**THE TASK**
In the records below, find the line that contains "Hf -3.52 7.981 21.847" and the line that contains "H 0.714 13.609 28.018". Set down exactly those lines and every line between them, and nothing more.

------------

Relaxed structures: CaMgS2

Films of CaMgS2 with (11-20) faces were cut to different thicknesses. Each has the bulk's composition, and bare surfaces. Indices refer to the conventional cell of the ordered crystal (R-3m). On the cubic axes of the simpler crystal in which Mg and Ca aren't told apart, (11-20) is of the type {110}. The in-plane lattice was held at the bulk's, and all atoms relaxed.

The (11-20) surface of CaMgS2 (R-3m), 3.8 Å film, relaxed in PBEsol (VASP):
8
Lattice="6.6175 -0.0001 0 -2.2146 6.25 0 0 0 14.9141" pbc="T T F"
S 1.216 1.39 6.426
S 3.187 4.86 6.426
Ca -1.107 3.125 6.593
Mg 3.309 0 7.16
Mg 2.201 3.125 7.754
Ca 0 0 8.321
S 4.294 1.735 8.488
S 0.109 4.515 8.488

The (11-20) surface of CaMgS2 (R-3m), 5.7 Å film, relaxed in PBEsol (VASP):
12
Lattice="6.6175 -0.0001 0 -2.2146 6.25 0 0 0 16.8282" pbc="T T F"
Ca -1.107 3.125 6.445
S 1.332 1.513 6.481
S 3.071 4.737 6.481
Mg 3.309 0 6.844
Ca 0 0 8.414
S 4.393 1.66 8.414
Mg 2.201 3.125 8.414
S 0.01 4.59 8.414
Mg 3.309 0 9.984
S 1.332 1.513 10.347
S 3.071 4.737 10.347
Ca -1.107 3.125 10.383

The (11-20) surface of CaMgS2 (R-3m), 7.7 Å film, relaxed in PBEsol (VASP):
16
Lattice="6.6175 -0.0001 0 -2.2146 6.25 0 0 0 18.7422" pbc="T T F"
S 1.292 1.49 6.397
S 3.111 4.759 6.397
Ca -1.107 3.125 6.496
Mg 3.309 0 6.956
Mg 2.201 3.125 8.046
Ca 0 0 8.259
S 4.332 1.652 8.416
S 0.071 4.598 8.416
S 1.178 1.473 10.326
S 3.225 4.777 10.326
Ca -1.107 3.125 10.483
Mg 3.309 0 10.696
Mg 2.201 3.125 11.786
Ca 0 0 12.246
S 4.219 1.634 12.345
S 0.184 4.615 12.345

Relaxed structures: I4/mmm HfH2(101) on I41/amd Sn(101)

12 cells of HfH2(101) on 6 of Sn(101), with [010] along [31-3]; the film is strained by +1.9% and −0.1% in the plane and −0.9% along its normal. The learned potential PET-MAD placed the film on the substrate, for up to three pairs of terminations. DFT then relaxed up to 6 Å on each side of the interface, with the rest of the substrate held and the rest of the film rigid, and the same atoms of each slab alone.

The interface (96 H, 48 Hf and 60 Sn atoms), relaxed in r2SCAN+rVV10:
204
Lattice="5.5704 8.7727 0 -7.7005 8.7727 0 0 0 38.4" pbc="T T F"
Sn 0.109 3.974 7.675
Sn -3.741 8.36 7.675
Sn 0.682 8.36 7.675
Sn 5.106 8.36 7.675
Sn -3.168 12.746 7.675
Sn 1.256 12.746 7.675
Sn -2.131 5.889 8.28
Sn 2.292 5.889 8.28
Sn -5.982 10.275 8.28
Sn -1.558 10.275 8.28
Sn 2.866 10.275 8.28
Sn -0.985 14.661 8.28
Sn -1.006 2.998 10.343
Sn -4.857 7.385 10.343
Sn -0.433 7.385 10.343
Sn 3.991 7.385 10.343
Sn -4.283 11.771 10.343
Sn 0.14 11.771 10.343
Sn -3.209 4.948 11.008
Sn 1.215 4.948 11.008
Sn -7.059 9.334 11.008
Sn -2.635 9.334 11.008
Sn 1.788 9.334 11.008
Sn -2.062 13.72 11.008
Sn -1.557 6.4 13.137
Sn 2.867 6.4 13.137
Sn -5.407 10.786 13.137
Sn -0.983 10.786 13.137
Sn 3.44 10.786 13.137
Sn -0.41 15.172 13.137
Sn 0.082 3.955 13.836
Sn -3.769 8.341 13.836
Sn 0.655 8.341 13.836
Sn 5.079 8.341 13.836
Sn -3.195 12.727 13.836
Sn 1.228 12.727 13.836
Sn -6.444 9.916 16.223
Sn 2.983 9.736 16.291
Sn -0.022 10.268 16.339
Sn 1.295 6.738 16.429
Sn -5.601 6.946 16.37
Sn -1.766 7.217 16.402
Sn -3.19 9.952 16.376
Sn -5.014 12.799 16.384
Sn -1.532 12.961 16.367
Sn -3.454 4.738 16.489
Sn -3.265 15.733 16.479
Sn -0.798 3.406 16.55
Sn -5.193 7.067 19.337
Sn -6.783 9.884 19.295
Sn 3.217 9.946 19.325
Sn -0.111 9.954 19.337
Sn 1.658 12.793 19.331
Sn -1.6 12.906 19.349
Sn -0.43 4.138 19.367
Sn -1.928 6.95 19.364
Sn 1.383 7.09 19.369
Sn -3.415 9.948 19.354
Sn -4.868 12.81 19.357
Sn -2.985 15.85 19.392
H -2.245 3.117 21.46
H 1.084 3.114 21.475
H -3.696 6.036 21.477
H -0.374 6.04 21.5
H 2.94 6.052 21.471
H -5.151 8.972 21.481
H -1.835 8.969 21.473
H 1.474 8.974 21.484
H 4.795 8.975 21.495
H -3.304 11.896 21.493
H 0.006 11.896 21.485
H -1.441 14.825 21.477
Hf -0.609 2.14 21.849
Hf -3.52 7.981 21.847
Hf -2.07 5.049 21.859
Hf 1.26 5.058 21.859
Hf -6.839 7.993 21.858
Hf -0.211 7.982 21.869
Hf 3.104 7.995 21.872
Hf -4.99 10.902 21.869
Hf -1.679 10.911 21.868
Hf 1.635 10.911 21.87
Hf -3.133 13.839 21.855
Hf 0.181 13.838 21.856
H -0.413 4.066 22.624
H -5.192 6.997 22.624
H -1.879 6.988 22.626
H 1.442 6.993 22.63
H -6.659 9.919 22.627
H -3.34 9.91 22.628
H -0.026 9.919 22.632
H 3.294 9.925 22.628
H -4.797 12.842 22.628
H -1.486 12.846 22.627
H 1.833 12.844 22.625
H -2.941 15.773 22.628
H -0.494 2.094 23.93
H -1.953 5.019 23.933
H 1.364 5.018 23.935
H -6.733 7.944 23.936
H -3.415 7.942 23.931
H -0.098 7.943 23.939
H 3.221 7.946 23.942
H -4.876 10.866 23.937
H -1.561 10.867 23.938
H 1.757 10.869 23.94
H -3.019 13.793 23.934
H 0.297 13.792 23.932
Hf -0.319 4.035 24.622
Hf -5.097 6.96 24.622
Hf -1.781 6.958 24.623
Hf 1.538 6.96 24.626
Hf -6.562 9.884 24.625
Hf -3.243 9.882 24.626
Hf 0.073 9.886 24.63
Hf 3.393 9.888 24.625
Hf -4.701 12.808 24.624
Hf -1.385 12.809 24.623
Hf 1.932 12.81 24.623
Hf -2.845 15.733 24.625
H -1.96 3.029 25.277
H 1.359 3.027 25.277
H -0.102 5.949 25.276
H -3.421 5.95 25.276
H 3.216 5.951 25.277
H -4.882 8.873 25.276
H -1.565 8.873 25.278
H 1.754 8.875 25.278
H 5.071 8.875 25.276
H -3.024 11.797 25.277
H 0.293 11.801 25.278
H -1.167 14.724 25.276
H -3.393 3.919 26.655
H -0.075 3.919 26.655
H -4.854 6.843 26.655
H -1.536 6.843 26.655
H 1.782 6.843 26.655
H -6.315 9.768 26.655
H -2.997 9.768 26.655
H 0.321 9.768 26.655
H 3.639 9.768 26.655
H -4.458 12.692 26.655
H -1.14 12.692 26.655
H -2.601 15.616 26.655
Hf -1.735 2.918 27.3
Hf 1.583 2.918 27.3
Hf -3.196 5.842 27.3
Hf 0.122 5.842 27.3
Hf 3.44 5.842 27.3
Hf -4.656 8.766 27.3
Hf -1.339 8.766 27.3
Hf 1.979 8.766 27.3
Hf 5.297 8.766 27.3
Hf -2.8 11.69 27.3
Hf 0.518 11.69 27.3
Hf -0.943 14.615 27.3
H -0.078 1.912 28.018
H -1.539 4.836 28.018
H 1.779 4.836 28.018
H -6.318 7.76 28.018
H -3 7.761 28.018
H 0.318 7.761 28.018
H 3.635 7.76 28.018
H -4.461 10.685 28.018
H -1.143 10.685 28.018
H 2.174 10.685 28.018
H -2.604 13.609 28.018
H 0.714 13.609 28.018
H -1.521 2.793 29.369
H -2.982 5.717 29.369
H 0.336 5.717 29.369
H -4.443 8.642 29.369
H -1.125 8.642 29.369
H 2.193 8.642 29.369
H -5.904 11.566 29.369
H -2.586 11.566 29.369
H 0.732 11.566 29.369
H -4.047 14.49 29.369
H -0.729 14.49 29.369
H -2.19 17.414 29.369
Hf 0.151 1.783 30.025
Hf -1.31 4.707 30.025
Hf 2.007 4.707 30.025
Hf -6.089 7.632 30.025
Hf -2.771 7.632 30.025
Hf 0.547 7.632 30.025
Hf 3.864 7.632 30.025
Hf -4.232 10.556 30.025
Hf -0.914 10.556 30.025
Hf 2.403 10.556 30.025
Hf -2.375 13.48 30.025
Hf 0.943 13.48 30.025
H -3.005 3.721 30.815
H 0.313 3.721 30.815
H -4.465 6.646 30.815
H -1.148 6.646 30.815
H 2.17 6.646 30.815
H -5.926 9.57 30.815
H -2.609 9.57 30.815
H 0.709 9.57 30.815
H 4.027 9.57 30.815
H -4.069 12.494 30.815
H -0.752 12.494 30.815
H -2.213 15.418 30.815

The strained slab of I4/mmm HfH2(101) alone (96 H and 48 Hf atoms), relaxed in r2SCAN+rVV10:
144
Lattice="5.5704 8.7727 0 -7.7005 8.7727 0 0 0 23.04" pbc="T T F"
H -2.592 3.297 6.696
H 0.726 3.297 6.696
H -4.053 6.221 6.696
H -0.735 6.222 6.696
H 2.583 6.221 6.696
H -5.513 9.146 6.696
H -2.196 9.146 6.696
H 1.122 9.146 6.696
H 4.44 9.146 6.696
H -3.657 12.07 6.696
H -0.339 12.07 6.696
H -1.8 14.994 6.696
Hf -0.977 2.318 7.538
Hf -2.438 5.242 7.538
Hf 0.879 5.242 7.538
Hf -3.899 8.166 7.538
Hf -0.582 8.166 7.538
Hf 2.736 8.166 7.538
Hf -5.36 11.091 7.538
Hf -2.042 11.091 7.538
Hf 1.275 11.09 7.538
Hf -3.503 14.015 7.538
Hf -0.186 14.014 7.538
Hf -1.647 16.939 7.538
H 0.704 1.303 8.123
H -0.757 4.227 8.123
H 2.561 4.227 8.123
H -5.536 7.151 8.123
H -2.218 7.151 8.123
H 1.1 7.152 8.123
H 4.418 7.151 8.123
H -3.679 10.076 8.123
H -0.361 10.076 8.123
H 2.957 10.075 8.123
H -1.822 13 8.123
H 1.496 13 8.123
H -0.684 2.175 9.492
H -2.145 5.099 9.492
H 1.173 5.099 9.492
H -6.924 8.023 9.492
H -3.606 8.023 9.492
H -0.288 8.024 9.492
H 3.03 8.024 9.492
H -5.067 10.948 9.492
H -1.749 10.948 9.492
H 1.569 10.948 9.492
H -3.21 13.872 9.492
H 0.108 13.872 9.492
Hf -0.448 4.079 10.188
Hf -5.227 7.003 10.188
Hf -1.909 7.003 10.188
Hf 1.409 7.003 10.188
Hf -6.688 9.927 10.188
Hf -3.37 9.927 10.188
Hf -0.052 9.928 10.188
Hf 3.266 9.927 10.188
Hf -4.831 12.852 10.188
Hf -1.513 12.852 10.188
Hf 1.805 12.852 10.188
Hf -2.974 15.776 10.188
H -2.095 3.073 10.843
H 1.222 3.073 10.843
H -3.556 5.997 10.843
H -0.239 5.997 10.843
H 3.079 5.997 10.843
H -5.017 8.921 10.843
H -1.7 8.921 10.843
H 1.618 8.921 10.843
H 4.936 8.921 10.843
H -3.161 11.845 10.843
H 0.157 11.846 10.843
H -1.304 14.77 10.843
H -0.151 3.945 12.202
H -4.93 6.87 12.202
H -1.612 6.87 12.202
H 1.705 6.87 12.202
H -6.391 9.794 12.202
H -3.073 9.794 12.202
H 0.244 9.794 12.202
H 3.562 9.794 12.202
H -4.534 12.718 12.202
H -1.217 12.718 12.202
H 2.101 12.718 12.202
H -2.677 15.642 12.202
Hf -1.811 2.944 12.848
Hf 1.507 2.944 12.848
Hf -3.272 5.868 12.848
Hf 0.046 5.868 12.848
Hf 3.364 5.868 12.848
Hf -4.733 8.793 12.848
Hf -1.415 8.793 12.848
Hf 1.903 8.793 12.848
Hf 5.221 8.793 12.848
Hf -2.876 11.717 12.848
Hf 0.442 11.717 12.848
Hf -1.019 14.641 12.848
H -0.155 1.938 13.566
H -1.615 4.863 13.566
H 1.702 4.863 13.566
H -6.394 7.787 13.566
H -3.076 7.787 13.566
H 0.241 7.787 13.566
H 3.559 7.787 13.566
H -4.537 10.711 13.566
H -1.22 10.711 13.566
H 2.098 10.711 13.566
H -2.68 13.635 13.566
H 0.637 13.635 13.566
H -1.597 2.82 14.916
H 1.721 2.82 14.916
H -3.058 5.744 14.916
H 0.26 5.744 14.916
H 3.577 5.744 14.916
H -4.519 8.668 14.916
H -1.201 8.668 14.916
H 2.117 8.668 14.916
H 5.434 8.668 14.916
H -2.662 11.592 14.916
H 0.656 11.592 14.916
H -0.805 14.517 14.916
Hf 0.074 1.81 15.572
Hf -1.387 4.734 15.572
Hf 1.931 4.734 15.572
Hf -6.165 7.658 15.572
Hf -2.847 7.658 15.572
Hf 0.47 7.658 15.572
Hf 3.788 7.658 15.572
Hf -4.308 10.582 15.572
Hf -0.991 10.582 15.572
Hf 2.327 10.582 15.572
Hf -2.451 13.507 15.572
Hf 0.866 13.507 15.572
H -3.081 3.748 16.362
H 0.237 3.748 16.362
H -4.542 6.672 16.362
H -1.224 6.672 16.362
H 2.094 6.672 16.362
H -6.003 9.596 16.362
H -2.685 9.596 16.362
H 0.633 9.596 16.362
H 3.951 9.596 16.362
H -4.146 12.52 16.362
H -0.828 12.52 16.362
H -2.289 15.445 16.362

------------

**SOLUTION**
Hf -3.52 7.981 21.847
Hf -2.07 5.049 21.859
Hf 1.26 5.058 21.859
Hf -6.839 7.993 21.858
Hf -0.211 7.982 21.869
Hf 3.104 7.995 21.872
Hf -4.99 10.902 21.869
Hf -1.679 10.911 21.868
Hf 1.635 10.911 21.87
Hf -3.133 13.839 21.855
Hf 0.181 13.838 21.856
H -0.413 4.066 22.624
H -5.192 6.997 22.624
H -1.879 6.988 22.626
H 1.442 6.993 22.63
H -6.659 9.919 22.627
H -3.34 9.91 22.628
H -0.026 9.919 22.632
H 3.294 9.925 22.628
H -4.797 12.842 22.628
H -1.486 12.846 22.627
H 1.833 12.844 22.625
H -2.941 15.773 22.628
H -0.494 2.094 23.93
H -1.953 5.019 23.933
H 1.364 5.018 23.935
H -6.733 7.944 23.936
H -3.415 7.942 23.931
H -0.098 7.943 23.939
H 3.221 7.946 23.942
H -4.876 10.866 23.937
H -1.561 10.867 23.938
H 1.757 10.869 23.94
H -3.019 13.793 23.934
H 0.297 13.792 23.932
Hf -0.319 4.035 24.622
Hf -5.097 6.96 24.622
Hf -1.781 6.958 24.623
Hf 1.538 6.96 24.626
Hf -6.562 9.884 24.625
Hf -3.243 9.882 24.626
Hf 0.073 9.886 24.63
Hf 3.393 9.888 24.625
Hf -4.701 12.808 24.624
Hf -1.385 12.809 24.623
Hf 1.932 12.81 24.623
Hf -2.845 15.733 24.625
H -1.96 3.029 25.277
H 1.359 3.027 25.277
H -0.102 5.949 25.276
H -3.421 5.95 25.276
H 3.216 5.951 25.277
H -4.882 8.873 25.276
H -1.565 8.873 25.278
H 1.754 8.875 25.278
H 5.071 8.875 25.276
H -3.024 11.797 25.277
H 0.293 11.801 25.278
H -1.167 14.724 25.276
H -3.393 3.919 26.655
H -0.075 3.919 26.655
H -4.854 6.843 26.655
H -1.536 6.843 26.655
H 1.782 6.843 26.655
H -6.315 9.768 26.655
H -2.997 9.768 26.655
H 0.321 9.768 26.655
H 3.639 9.768 26.655
H -4.458 12.692 26.655
H -1.14 12.692 26.655
H -2.601 15.616 26.655
Hf -1.735 2.918 27.3
Hf 1.583 2.918 27.3
Hf -3.196 5.842 27.3
Hf 0.122 5.842 27.3
Hf 3.44 5.842 27.3
Hf -4.656 8.766 27.3
Hf -1.339 8.766 27.3
Hf 1.979 8.766 27.3
Hf 5.297 8.766 27.3
Hf -2.8 11.69 27.3
Hf 0.518 11.69 27.3
Hf -0.943 14.615 27.3
H -0.078 1.912 28.018
H -1.539 4.836 28.018
H 1.779 4.836 28.018
H -6.318 7.76 28.018
H -3 7.761 28.018
H 0.318 7.761 28.018
H 3.635 7.76 28.018
H -4.461 10.685 28.018
H -1.143 10.685 28.018
H 2.174 10.685 28.018
H -2.604 13.609 28.018
H 0.714 13.609 28.018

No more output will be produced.